Unfortunately, there are no good solutions around it. Either the JIT flushes all the register and they can’t be live across the store, generating lots of spills on the main execution path, or the JIT restores the register state after the callback, which implies the generation of many more machine instructions per instance variable store, which can be even slower than flushing the register state.
I decided to flush every register at each instance variable store but the one holding the receiver. Hence, only the receiver register needs to be restored after the callback (one extra machine instruction). This allows the most common register, the one holding the receiver, to be live across instance variable stores.
The second problem lied with the callback. I needed to add a trampoline from machine code to the C runtime to trigger the #attemptToAssign:withIndex: callback. By convention, trampolines in the Cog always pass all their arguments by register. Instance variable stores used to put the value to store in any register available. That was not possible any more, as the trampoline needs a fixed register. I changed all the code related to the stores to fix the object mutated in a register (%EDX in x86) and the argument in another one (%ECX in x86). Then I added the trampoline, expecting the values in specific registers.
Lastly, each instance variable store instructions now needs to be mapped, i.e., the JIT needs to remember how to map the machine code program counter (mcpc) to their bytecode program counter (bcpc). This is important as, for example, the debugger can be opened in the #attemptToAssign:withIndex: callback requiring the context failing to perform the instance variable store to be displayed correctly. It can also be required for other operations, such as the divorce of all the stack page’s frames if the stack page needs to be freed.
This last point was easy to do in the NewspeakV4 and the SistaV1 bytecode set. However (and unfortunately), the default bytecode set of Squeak and Pharo is still SqueakV3PlusClosures. This bytecode set is always problematic. The main problem I had was that all the extended stores (stores over 16 encoding such as pushTemp: 20) are compiled in a single extendedStore instruction or with the DoubleExentedDoAnythingBytecode. This implies that if I map the bcpc to mcpc of the extended store instruction, all the store temp would be mapped too. Not only it implies mapping lots of instructions, but it also implies the mapping of the extendedStore instruction used specifically in case of primitive error code and compiled differently in the JIT… And I am not even talking about the DoubleExtendedDoAnythingBytecode, which is the craziest bytecode of this set.
Well, this was messy, but Eliot and I built some work around and it’s up and running by now. I hope soon some clients as Pharo will use by default the SistaV1 bytecode set, it will solve many issues (such as objects with over 256 instance variables, long jumps and many more) and simplify the VM work.

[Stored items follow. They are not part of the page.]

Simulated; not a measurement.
{"formula": "PaVO5", "space_group": "C2/c", "property": "refractive index and optical absorption", "method": {"name": "r²SCAN by independent particles, moved to HSE06's gap, without excitons, local fields, phonons or spin–orbit coupling", "program": "dft", "known_error": "In our tests on 54 crystals with direct gaps over 1.2 eV, it missed the refractive index measured below the gap by 3% on average, while Abbe numbers were about a quarter too high, and absorption near the edge was often only half the measured."}, "notes": ["If p, d or f levels of Pa form a band edge, spin–orbit coupling mixes them, which can brighten a weak or forbidden transition, though not one that parity forbids, and can shrink the spread between polarisations. r²SCAN misplaces the f levels of Pa, so the transitions from or to them are unreliable.", "The onsets share the error of HSE06's gap. In our three tests on gaps that end in an empty f level, HSE06 without spin–orbit coupling lay 0 to 1.1 eV above the measured optical gap.", "Coordinates of k are in the reciprocal axes of the conventional cell.", "The remaining notes are on the crystal's structure and ground state.", "Few compounds of Pa have been made, so a missing competing phase is likelier than usual.", "Where empty 5f levels set the gap, that in r²SCAN can be far narrower than a hybrid functional's, and we haven't tested it against measurement.", "With spin–orbit coupling a gap in r²SCAN is usually too narrow, so it needn't be nearer the real one than the gap without."], "caution": "Some of these results are doubtful; see the notes after them.", "structure": {"cell": {"a": 8.331, "b": 8.131, "c": 8.102, "beta": 119.58}, "sites": [["Pa", "4a", 0, 0, 0], ["V", "4e", 0, 0.3841, 0.25], ["O", "4e", 0, 0.9343, 0.25], ["O", "8f", -0.0077, 0.2612, 0.0749], ["O", "8f", 0.1951, 0.5015, 0.343]], "relaxed_in": "r²SCAN", "starting_structure": "a calculated one from the Alexandria database"}, "values": {"refractive_index_at_long_wavelengths": 2.0, "electronic_permittivity": 3.99, "refractive_index_at_589_nm": 2.06, "refractive_index_at_589_nm_by_polarisation": {"along b": 2.01, "perpendicular to the bc plane": 2.08, "along c": 2.1}, "birefringence_at_long_wavelengths": 0.085, "birefringence_at_589_nm": 0.091, "abbe_number": 22, "onset_of_direct_absorption_at_1_per_μm_eV": 4.59, "onset_above_band_gap_eV": 0.16, "onset_of_direct_absorption_at_10_per_μm_eV": 4.84, "direct_absorption_at_589_nm_per_μm": 0, "efficiency_of_an_ideal_solar_cell_0.5_μm_thick_by_direct_absorption_percent": 0.0}, "ground_state": {"method": "r²SCAN", "program": "dft", "energy_above_hull_meV_per_atom": 0, "magnetic_order": "none"}, "notes_on_the_results": {"notes": ["Every transition is moved up by 1.25 eV, which makes the least direct gap 4.47 eV, as in HSE06. The band gap in HSE06 is 4.43 eV, and without phonons nothing is absorbed between the two.", "The transition across r²SCAN's least direct gap, at the zone-boundary point k = (0, 1, 0), is forbidden or nearly so: its Kane energy 2|p|²/m is under 0.01 eV. The first transition at that point whose mean Kane energy is 1 eV or more lies 2.93 eV higher.", "Some polarisation reaches 1 per μm at 4.49 eV, and at 4.67 eV all of them do, a spread of 0.18 eV. The first polarisation lies at 14° from a and the last at 9° from c, 83° apart.", "Up to 11 eV, the mean ε₂, smoothed by 0.1 eV, has peaks of 6.2 at 5.5 eV and 5.6 at 7.8 eV.", "Spin–orbit coupling, which is left out, narrows the least direct gap by 0.14 eV, and may move the onsets by as much."]}, "run_times": {"this_property": ["HSE06 single point with band energies (14 atoms, 32 k-points, bands at 2 k-points): 56 s on 16 vCPUs (AMD EPYC).", "r²SCAN single point with independent-particle optics (14 atoms, 64 k-points, 139 bands, k·p interpolation between the k-points): 4.1 min on 4 vCPUs (Intel Xeon).", "r²SCAN single point with independent-particle optics (14 atoms, 64 k-points, 1 k-point for the optics, 59 empty bands): 38 s on 4 vCPUs (Intel Xeon).", "Together these used 34 vCPU-minutes."]}}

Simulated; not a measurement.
{"material": "amorphous La₇₃Hf₂₇ oxynitride with 6% N", "nominal_atomic_percent": {"Hf": 10.44, "La": 28.21, "N": 3.68, "O": 57.67}, "how_its_cells_were_made": "The learned potential PET-MAD-S 1.6 cooled 6 melts of about 99 atoms (starting temperature 4200 to 4500 K) at 93 to 290 K/ps, with its pressure corrected to DFT's, to 45% of their starting temperature, and then to 300 K in a few ps. VASP, in r²SCAN+rVV10 without spin, then relaxed each glass's atoms and volume at 0 K. Springs kept the hot anions from pairing. So fast a quench leaves more disorder than a real glass has, and the composition may really crystallise or unmix.", "cells": 6, "density": {"method": "The volume that VASP's r²SCAN+rVV10 gave after the learned potential's quench.", "known_error": "It was 4% from the measured density (root mean square) in 45 oxide glasses and dense films.", "g_per_cm3": 7.01}, "thermal_conductivity": {"method": "Calculated by the harmonic theory of Allen and Feldman, in r²SCAN+rVV10 without spin, by our plane-wave PAW DFT code. That relaxed each cell's atoms again at its volume, to 0.003 eV/Å, and found its force constants by perturbation theory, at 500 eV and Γ. They were interpolated to 4×4×4 wavevectors, with the long-ranged forces of the Born charges. A mode's diffusivity sums its couplings to the others by the heat flux, and we gave that sum's delta function a Gaussian's standard deviation of 0.83 to 0.88 meV, which is four spacings of the lower half of the modes. The modes have Bose–Einstein statistics, and the structure is frozen at every temperature. Anharmonicity, the long free paths of sound waves, any electrons' heat and a film's interfaces are left out.", "known_error": "It usually reads low, and it failed its check on films. For about 55 bulk oxide glasses at room temperature, it gave a median 0.8 of the measured value, and 0.65 to 1.1 for eight in ten. About a quarter of those were measured as diffusivities, which we multiplied by our own heat capacities. For 19 oxide and nitride films the median was 0.8 too, but that range was 0.5 to 1.6, and it predicted the changes between one laboratory's films no better than assuming none. In–Zn and In–Ga–Zn oxides read 0.45 to 0.75, and no oxide of Hf or Zr could be checked. Other temperatures are nearly unchecked, and the cold values can be much lower still, as Si₃N₄'s was at 100 K.", "numerical_tests": "In tests on three to fourteen oxide cells each, other k-points, a higher cutoff or HSE06 moved the value at 300 K by under 2%. Twice the atoms moved Al₂O₃'s by 2%, and SiO₂'s by −1 ± 8%. VASP's force constants, with our own sum, agreed within 3% in two cells.", "cautions": ["Some of these results are doubtful; see the notes after them."], "at_300_k_w_per_m_k": 0.741, "its_standard_error_over_the_cells": 0.01, "by_cell_at_300_k_w_per_m_k": {"1": 0.707, "2": 0.758, "3": 0.756, "4": 0.765, "5": 0.744, "6": 0.717}, "thermal_diffusivity_at_300_k_mm2_per_s": 0.344, "by_temperature_w_per_m_k": {"100 K": 0.423, "150 K": 0.556, "200 K": 0.645, "250 K": 0.703, "300 K": 0.741, "400 K": 0.786, "500 K": 0.81, "600 K": 0.824}, "notes_on_the_results": {"cautions": ["In cell 2, some interpolated modes away from Γ are imaginary, and are left out."]}}, "minimum_thermal_conductivity": {"method": "Cahill and Pohl's formula, for comparison, with the speeds of sound from Voigt's averages of VASP's r²SCAN+rVV10 elastic constants. For those a learned potential proposed how the ions follow a strain.", "known_error": "For about 75 oxides and nitrides, the value at 300 K was a median 1.0 times the measured one, and 0.7 to 1.6 for eight in ten. Such cells' Young's moduli average about a fifth under the measured ones, so the speeds are probably a tenth low.", "longitudinal_and_transverse_speeds_km_per_s": [4.49, 2.25], "at_300_k_w_per_m_k": 0.73, "at_high_temperature_w_per_m_k": 0.79}, "thermodynamics": {"method": "Our harmonic sums over the same r²SCAN+rVV10 modes of our DFT code, at constant volume.", "known_error": "They weren't checked against measurements. They leave out anharmonicity, expansion, the glass transition and the configurational entropy.", "heat_capacity_j_per_g_k": {"100 K": 0.154, "150 K": 0.216, "200 K": 0.259, "250 K": 0.288, "300 K": 0.308, "400 K": 0.331, "500 K": 0.343, "600 K": 0.351}, "vibrational_entropy_at_300_k_j_per_k_and_mole_of_atoms": 25.2, "zero_point_energy_mev_per_atom": 52.9}, "vibrations": {"method": "Our sums over the same harmonic r²SCAN+rVV10 modes and Allen–Feldman diffusivities of our DFT code, with the cells pooled. A participation ratio is 1 where all atoms share a mode's energy equally.", "known_error": "They weren't checked against measurements. In four cells of various glasses, VASP's wavenumbers agreed within about 5 cm⁻¹ (root mean square). So small a cell describes the lowest band poorly, and overstates a localised mode's participation ratio.", "columns": ["per cent of the modes", "their mean diffusivity in mm²/s", "per cent of the conductivity at 300 K", "their mean participation ratio at Γ", "per cent of the infrared intensity at Γ, by the Born charges of every cell"], "by_wavenumber_per_cm": {"0 to 50": [3.2, 0.706, 7.8, 0.22, 0.3], "50 to 100": [11.7, 0.466, 18.8, 0.28, 1.5], "100 to 150": [13.1, 0.397, 17.7, 0.31, 3.6], "150 to 200": [11.1, 0.31, 11.4, 0.37, 8.1], "200 to 250": [9.7, 0.243, 7.5, 0.37, 15.2], "250 to 300": [9.3, 0.286, 8.1, 0.33, 22.2], "300 to 350": [9.1, 0.312, 8.1, 0.32, 21.7], "350 to 400": [7.4, 0.301, 5.9, 0.31, 8.3], "400 to 450": [6.1, 0.291, 4.4, 0.28, 5.8], "450 to 500": [5.4, 0.308, 3.8, 0.28, 4.7], "500 to 550": [5.1, 0.317, 3.4, 0.27, 3.9], "550 to 600": [3.9, 0.287, 2.2, 0.24, 2.1], "600 to 650": [1.9, 0.215, 0.7, 0.16, 1.0], "650 to 700": [1.9, 0.064, 0.2, 0.11, 0.8], "700 to 750": [0.8, 0.015, 0.0, 0.07, 0.4], "750 to 800": [0.4, 0.011, 0.0, 0.03, 0.4], "800 to 850": [0.1, 0.015, 0.0, 0.02, 0.1]}}, "dielectric_response": {"method": "Perturbation theory in r²SCAN+rVV10 by our DFT code, on a shifted 2×2×2 mesh, with the ions' part from the harmonic modes at Γ. One soft mode can dominate that part in a cell, so these are medians over every cell.", "known_error": "These weren't themselves checked against measurements. In 356 oxide cells both constants were a median 2% above those of a method in VASP, whose static constant erred by about 25% against measured oxides. That one was 1.6 to 1.8 times too high for five of nine films with much La or Zr, and only 0.4 to 0.6 of the four highest measured constants, those of Nb₂O₅, SrTa₂O₆, LaLuO₃ and a bismuth borate.", "electronic_dielectric_constant": 4.46, "static_dielectric_constant": 24.2, "mean_born_charges_e": {"Hf": 4.63, "La": 4.11, "N": -3.13, "O": -2.65}}, "notes_on_the_results": {"remarks": ["1 of the 6 melts showed Bragg peaks at first, and ended amorphous only when cooled again, faster."]}, "run_times": ["r²SCAN+rVV10 relaxation, perturbation theory with a field and Allen–Feldman sums in our DFT code, 6 runs (96 to 101 atoms): 735 to 1,041 s each on 16 vCPUs (AMD EPYC)."]}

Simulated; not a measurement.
{"formula": "CaAu2Al", "space_group": "P6_3/mmc", "property": "relaxed structure and formation energy", "method": {"name": "r²SCAN", "program": "our DFT code", "known_error": "On alloys and other crystals with few anions or none in our tests, it missed measured formation enthalpies by 0.05 eV per atom and volumes by 1.5% on average. Its competing phases and elements may have used any of our builds. Put on one zero, their energies agreed within 0.13 meV per atom in nine of ten, but about one magnetic run in fifty ended in another state."}, "notes": ["A learned potential took the relaxation's first steps, and DFT finished it. No distortion of lower symmetry was looked for, except any that an order of spins or orbitals brings, so the crystal may be unstable against one.", "The values with spin–orbit coupling rest on a further run, with no atom moved. All the others leave it out. In our tests on six compounds, our DFT code and VASP differed by 0.01 eV per atom on average in the coupling's effect on the formation energy.", "The hull is built from a list of measured and predicted phases of these elements, in the same method. Most of those were relaxed by a learned potential and then loosely by DFT, which in a few left the potential's cell as it was.", "In our tests the cohesive energies of 22 transition metals missed by 0.4 eV per atom on average, and a compound carries its elements' errors in proportion.", "The states at the Fermi level are averaged over about 0.1 eV.", "The formation energy is relative to fcc Ca, fcc Au and fcc Al."], "structure": {"cell": {"a": 4.464, "c": 9.627}, "sites": [["Ca", "2c", "1/3", "2/3", 0.25], ["Au", "4f", "1/3", "2/3", 0.5726], ["Al", "2a", 0, 0, 0]], "relaxed_in": "r²SCAN", "before_relaxation": {"source": "a calculated one from the Alexandria database", "space_group": "P6_3/mmc", "cell": {"a": 4.509, "c": 9.654}, "sites": [["Ca", "2c", "1/3", "2/3", 0.25], ["Au", "4f", "1/3", "2/3", 0.5745], ["Al", "2a", 0, 0, 0]]}}, "values": {"formation_energy_eV_per_atom": -0.705, "energy_above_hull_meV_per_atom": 40, "cohesive_energy_eV_per_atom": 3.84, "band_gap_eV": 0.0, "states_at_fermi_level_per_eV_per_atom": 0.35, "unenhanced_sommerfeld_coefficient_mJ_per_K2_per_mol_of_atoms": 0.82, "density_g_per_cm3": 9.22, "volume_Å3_per_atom": 20.76, "magnetic_order": "none", "formation_energy_with_spin_orbit_eV_per_atom": -0.724, "band_gap_with_spin_orbit_eV": 0.0, "states_at_fermi_level_with_spin_orbit_per_eV_per_atom": 0.36, "dimensions_of_bonding": 3, "is_polar": false, "nearest_neighbours_Å": {"Au–Al": 2.67, "Ca–Au": 3.09}, "neighbours": {"Ca": "8 Au (6 at 3.09 and 2 at 3.11 Å) and 6 Al at 3.53 Å", "Au": "3 Al at 2.67 Å, 4 Au (3 at 2.93 and 1 at 3.42 Å) and 4 Ca (3 at 3.09 and 1 at 3.11 Å)", "Al": "6 Au at 2.67 Å and 6 Ca at 3.53 Å [distorted icosahedron]"}, "lowest_mixture_of_other_formulas": [{"formula": "Ca2Au3Al2", "space_group": "Cmcm", "share_of_atoms": 0.438, "formation_energy_eV_per_atom": -0.752, "structure_is_by_analogy": true}, {"formula": "Ca2Au6Al3", "space_group": "R-3c", "share_of_atoms": 0.412, "formation_energy_eV_per_atom": -0.683, "structure_is_from": "OQMD"}, {"formula": "Ca4Au7Al", "space_group": "P1", "share_of_atoms": 0.15, "formation_energy_eV_per_atom": -0.778, "structure_is_from": "our own calculations"}], "energy_above_that_mixture_meV_per_atom": 22}, "notes_on_the_results": {"notes": ["The crystal lies 40 meV per atom above another structure of this formula, one from our own calculations in space group Pnma. That structure has a formation energy of −0.745 eV per atom and 21.3 Å³ per atom, and is listed with 16 atoms in its primitive cell. On its own mesh of k-points, that structure's gap is zero in r²SCAN.", "No lower state came from starting with parallel spins."]}, "run_times": {"relaxation_and_ground_state": ["The learned potential PET-MAD, first guess at the structure, which DFT may not use (8 atoms): 13 s on 4 vCPUs (AMD EPYC).", "Our DFT code, r²SCAN single point, 5 runs (8 atoms): from 16 s (256 k-points, light settings) to 26 s (605 k-points) on 4 vCPUs (Intel Xeon), summing to 1.7 min.", "Our DFT code, r²SCAN relaxation (8 atoms, 324 k-points, 5 steps): 30 s on 4 vCPUs (Intel Xeon).", "Our DFT code, r²SCAN relaxation (8 atoms, 605 k-points, 5 steps): 11 s on 16 vCPUs (Intel Xeon).", "Our DFT code, r²SCAN single point with band energies (8 atoms, 324 k-points, bands at 128 k-points): 47 s on 4 vCPUs (Intel Xeon).", "Our DFT code, r²SCAN single point with density of states (8 atoms, 147 k-points, 1,176-point k-mesh for the density of states): 27 s on 4 vCPUs (Intel Xeon).", "Our DFT code, r²SCAN+SOC single point with density of states (8 atoms, 147 k-points, 1,176-point k-mesh for the density of states): 28 s on 16 vCPUs (Intel Xeon).", "Together these used 25 vCPU-minutes."]}}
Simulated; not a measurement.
{"formula": "Cr3P", "space_group": "Pm-3n", "property": "orbital make-up of the electronic states", "method": {"name": "r²SCAN, with Löwdin's projections of the states", "program": "our DFT code", "known_error": "In our tests on 61 crystals, our DFT code and VASP agreed within 0.05 eV on a centre and 1 point on a share nine times in ten, but another choice of orbitals often changes a share by 10 to 60% of itself, and typically moves a centre by 0.1 eV, or by 0.3 for an early metal's d and 0.7 for a metal's p."}, "notes": ["Our DFT code projects the states on free atoms' orbitals, made orthogonal by Löwdin's method, and our own script averages over energy, so counts and shares are approximate.", "A shell's centre is the mean energy of the middle 80% of its filled states, over all its element's atoms, and its marks are the means around their 10% and 90% points. Its count includes its share of the bonds, so a formally empty shell has one too.", "Energies are from the Fermi level, and states are counted down to −17 eV. A shell may have gaps between its marks, so its centre is a mean and needn't be a level. Weight in a distant band can pull a mark far out, and the centre too.", "Densities of states are of both spins, and are converged to about 5%, except beside narrow peaks and in dips. Those at the Fermi level are averaged over about 0.1 eV, so beside a steep edge they take in its tail.", "The rest of the states lies in shells that aren't named, such as most elements' outer s, or in no orbital, as between the atoms. Most metals' empty p shells aren't projected on, so their neighbours' counts and shares take in part of that weight.", "The remaining notes are on the crystal's structure and ground state.", "r²SCAN puts the magnetic metals Cr, Fe and Co too low in energy beside many of their compounds, so one that has been made can seem unstable, most of all where that element is among its competing phases."], "caution": "The crystal's structure or ground state is in some doubt; see the notes after the results.", "values": {"filled_shells": {"Cr 3d": {"electrons_per_atom": 5.3, "centre_eV": -2.8, "lower_mark_eV": -6.0, "upper_mark_eV": -0.7}, "P 3p": {"electrons_per_atom": 3.6, "centre_eV": -6.16, "lower_mark_eV": -7.7, "upper_mark_eV": -3.3}}, "states_at_the_fermi_level_per_eV_per_atom": 0.65, "mean_states_per_eV_per_atom_in_ranges_from_the_fermi_level": {"−1.5 to 0 eV": 0.51, "−0.3 to 0 eV": 0.65, "0 to 0.3 eV": 0.73, "0 to 1.5 eV": 1.29}, "shares_at_the_fermi_level_percent": {"Cr 3d": 91, "P 3p": 3, "the rest": 6}, "states_at_the_fermi_level_per_eV_per_atom_of_its_element": {"Cr 3d": 0.79, "P 3p": 0.083}}, "structure": {"cell": {"a": 4.425}, "sites": [["Cr", "6c", 0.25, 0, 0.5], ["P", "2a", 0, 0, 0]], "relaxed_in": "r²SCAN", "starting_structure": "a calculated one from the Alexandria database"}, "ground_state": {"method": "r²SCAN", "program": "our DFT code", "energy_above_hull_meV_per_atom": 128, "magnetic_order": "antiferromagnetic", "kind_of_order_is_decided_in_this_method": false}, "notes_on_the_results": {"notes": ["Within 1.5 eV of the Fermi level the density of states, per eV and atom and averaged over about 0.1 eV, is highest (1.96) at +1.05 eV. Within 1.5 eV of the Fermi level it is lowest (0.30) at −1.35 eV.", "The remaining notes are on the crystal's structure and ground state.", "Another structure of this formula, one built by analogy with a form of V₃P, in space group P4_2/n, lies 84 meV per atom below the crystal.", "Another structure of this formula, one from the Materials Project in space group I-4, lies 79 meV per atom below the crystal.", "The magnetic order is undecided, since the lowest states are too close to rank with confidence. DFT often gives a metal weak moments that the real one lacks, so this one's may not be real."]}, "run_times": {"this_property": ["Our DFT code, r²SCAN single point with density of states (8 atoms, 8×8×8 k-mesh, 15×15×15 k-mesh for the density of states, spin-polarised): 35 s on 16 vCPUs (AMD EPYC)."]}}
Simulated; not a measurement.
{"formula": "Bi2SiO5", "space_group": "Cmc2_1", "property": "piezoelectric response", "method": {"name": "r²SCAN, from the Berry phases and stresses of strained cells, the Born charges and the vibrations at Γ, at 0 K", "program": "dft", "known_error": "In our tests of r²SCAN on three crystals like wurtzite, d₃₃ was 2 to 20% from the measured one, and a soft crystal's coefficients, or those whose electrons' and atoms' parts largely cancel, can be much further off."}, "notes": ["The coefficients are the independent ones of one domain, in Voigt's notation, with x along a and y in the plane of a and b. e is for a held strain, and d for a free crystal.", "The values leave out spin–orbit coupling.", "The remaining notes are on the crystal's structure and ground state.", "With spin–orbit coupling a gap in r²SCAN is usually too narrow, so it needn't be nearer the real one than the gap without."], "values": {"largest_longitudinal_e_C_per_m2": 4.0, "largest_longitudinal_d_pC_per_N": 26.6, "largest_shear_d_pC_per_N": 43.9, "size_of_hydrostatic_d_pC_per_N": 40.4, "largest_longitudinal_g_mV_m_per_N": 53.2, "largest_thickness_coupling_k2_percent": 22.0, "largest_shear_thickness_coupling_k2_percent": 18.6, "largest_clamped_film_e31f_C_per_m2": 2.3, "largest_harvesting_figure_GPa": 11.9, "e_C_per_m2": {"e15": -0.25, "e24": 2.12, "e31": 2.41, "e32": 2.92, "e33": 3.76}, "d_pC_per_N": {"d15": -5.7, "d24": 43.9, "d31": 9.1, "d32": 12.2, "d33": 19.2}, "elastic_constants_GPa": {"C11": 128, "C12": 63.3, "C13": 24.7, "C22": 149, "C23": 27.5, "C33": 167, "C44": 48.2, "C55": 44.2, "C66": 62.3}}, "structure": {"cell": {"a": 15.232, "b": 5.491, "c": 5.341}, "sites": [["Bi", "8b", 0.1654, 0.2186, 0], ["Si", "4a", 0, 0.3224, 0.4383], ["O", "4a", 0, 0.4777, 0.7037], ["O", "8b", 0.0909, 0.1742, 0.418], ["O", "8b", 0.2512, 0.4865, 0.2249]], "relaxed_in": "r²SCAN", "starting_structure": "a calculated one from the Materials Project"}, "ground_state": {"method": "r²SCAN", "program": "dft", "energy_above_hull_meV_per_atom": 11, "magnetic_order": "none"}, "notes_on_the_results": {"notes": ["The longitudinal e is largest in size along (x, y, z) = (0.00, 0.54, 0.84), at +4.00 C/m². Of that, −0.11 comes from the electrons with the atoms held, and +4.11 from the atoms' shifts.", "A plate's most nearly longitudinal thickness vibration has a coupling k² of up to 22.0%, with the plate's normal along (x, y, z) = (0.00, 0.61, 0.79). Along it, the static permittivity with the cell held is 43.5, and the stiffness against stretching is 144 GPa. A shear thickness vibration's k² is up to 18.6%, with the normal along b.", "In a film that its substrate holds in the plane, the transverse coefficient e₃₁,f, which is the charge on its faces for a stretch in the plane, is up to 2.30 C/m² in size, with the film's normal along c. The harvesting figure e₃₁,f²/ε is up to 11.9 GPa, with the normal along (x, y, z) = (0.83, 0.26, 0.49), where the film's relative permittivity is 26.3.", "In size, the largest longitudinal d is 26.6 pC/N, along (x, y, z) = (0.00, 0.70, 0.71). The largest voltage coefficient g of a plate with electrodes on its faces, which is d over the free crystal's permittivity, both along its normal, is 53.2 mV m/N, along (x, y, z) = (0.00, 0.70, 0.71). The largest shear coefficient of any cut is 43.9 pC/N in size, with the field along b, and the shear in a plane that contains the field. The hydrostatic coefficient, which is the polarisation that an equal pressure on all sides gives, is 40.4 pC/N in size. For a field along the polar axis, in whichever sense gives the larger result, the least of the three principal strain coefficients is 9.1 pC/N, so the crystal swells in every direction.", "The remaining notes are on the crystal's structure and ground state.", "Without spin–orbit coupling, a wide gap in r²SCAN of an oxide of Bi is typically within about 10% of the measured edge of absorption."]}, "run_times": {"this_property": ["r²SCAN DFPT Γ-point phonons, permittivity and Born charges with their ground state (16 atoms, 36 k-points, 192-point k-mesh for the field's response in a reduced basis): 3.1 min on 16 vCPUs (AMD EPYC).", "r²SCAN single point with Berry-phase polarisation, 7 runs (16 atoms, 5×5×5 k-mesh): 26 to 83 s each on 4 vCPUs, summing to 6.5 min.", "Together these used 76 vCPU-minutes."]}}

Well, now that immutability is up and running, I hope some of the Cog clients will use it. To try it, compile a VM with IMMUTABILITY set to true (it’s a C Compiler setting) and try to load the package here in one of the Smalltalk client. For the newspeak support, I guess one has to port it form the Smalltalk version. I have also started to discuss how to integrate Immutability in Pharo here. If someone is interested in making compiled method literals immutable, I will be happy to help.